“Whoever wants to be my disciple must deny themselves and take up their cross and follow me” (Jesus speaking, Matthew 16:24)
Today is Labor Day (in the U.S.), a holiday honoring the American labor movement and the works and contributions of laborers to the development and achievements of the nation. The monuments of blue-collar labor are visible in the homes we live in, the food we eat, the streets and highways we drive on, the bridges we cross, the buildings many of us work in, and on and on.
Physical labor is hard. It demands strength, stamina, the mental toughness to keep at it over long periods of time, and the commitment to do the job well. Relatively few do this work…but we are all dependent on those who do.

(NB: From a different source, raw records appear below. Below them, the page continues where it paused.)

AuBaIn2Sn (I4mm, tetragonal) | r²SCAN | average QTAIM charge of Ba: 1.29 e | average QTAIM charge of Au: -1.12 e | average QTAIM charge of In: 0.18 e | average QTAIM charge of Sn: -0.53 e
CrPd8Pt2 (C2/m, monoclinic) | r²SCAN | DOS at the Fermi level (SOC included): 1.40 per eV per atom
AgCo2La5 (I4/mcm, tetragonal) | r²SCAN (remark: metallic, and in good metals electrons carry most of the heat) | K/μ: 6.74 | longitudinal acoustic velocity: 2.54 km/s | transverse acoustic velocity: 0.89 km/s | average sound speed v_avg: 1.01 km/s | θ_Debye: 100 K | minimum lattice thermal conductivity: 0.26 W m-1 K-1
AlAu4Ge (C2/c, monoclinic) | r²SCAN | n(Au 5d) per atom summed over filled states: 9.7 | mean energy of the filled gold 5d states measured from the Fermi level: -4.83 eV | n(Al 3p) per atom summed over filled states: 2.4 | mean energy of the filled aluminum 3p states measured from the Fermi level: -4.80 eV | n(Ge 4s) per atom summed over filled states: 1.7 | mean energy of the filled germanium 4s states measured from the Fermi level: -8.14 eV
Cu3Pt4Rh (I4/mmm, tetragonal) | r²SCAN | electronic density of states at the Fermi level N(E_F): 0.58 per eV per atom
TbHP4O12 (P21/c) | r²SCAN | K/μ: 1.25 | longitudinal acoustic velocity: 4.76 km/s | transverse acoustic velocity: 2.96 km/s | average sound speed v_avg: 3.27 km/s | θ_Debye: 415 K | minimum lattice thermal conductivity: 1.1 W m-1 K-1
Ag2Ga3La3 (Cmcm, orthorhombic) | r²SCAN | average QTAIM charge of La: 1.39 e | average QTAIM charge of Ag: -0.85 e | average QTAIM charge of Ga: -0.82 e
LiS2Sb (R-3, rhombohedral), 121Sb Mössbauer spectrum | r²SCAN | isomer shift at Sb nuclei (InSb standard): -4.27 mm/s | Mössbauer quadrupole coupling of antimony: 11.68 mm/s | Sb-site V_zz: -26.6 ×10²¹ V/m² | η of the EFG at Sb: 0.38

Carrying a cross is blue-collar spiritual work. This teaching by Jesus confronts the fallacy of “cheap” grace as it He explicitly identifies the chief demand on anyone who is sincere about committing to Him. The cross is to be carried on one’s back more than it is a gold chain around one’s neck. To carry it requires moral strength, spiritual stamina, the mental toughness to keep at it over a lifetime, and a commitment to doing the job well which is to glorify Him before all of heaven and earth.
The cross is an instrument of death and love: death of self and self-rule and love for GOD and others (whether they know Him or not). It is a constant reminder of the sacrificial life into which we have entered. Facing the cross, therefore, is not be a one-time conversion experience; the Holy Spirit will always draw the committed back and then back again to be reminded that we are not our own, that we have been bought with a price (1 Corinthians 6:20). We face the cross over and over again and carry it so that the remnants of self can be crucified and to continually recommit to the job of being living sacrifices (Romans 12:1).
This is a great and wonderful labor. Thank you to all who have borne it in days past. May those who bear it now find rest and glory in Him. For everyone else, the invitation to join is still there.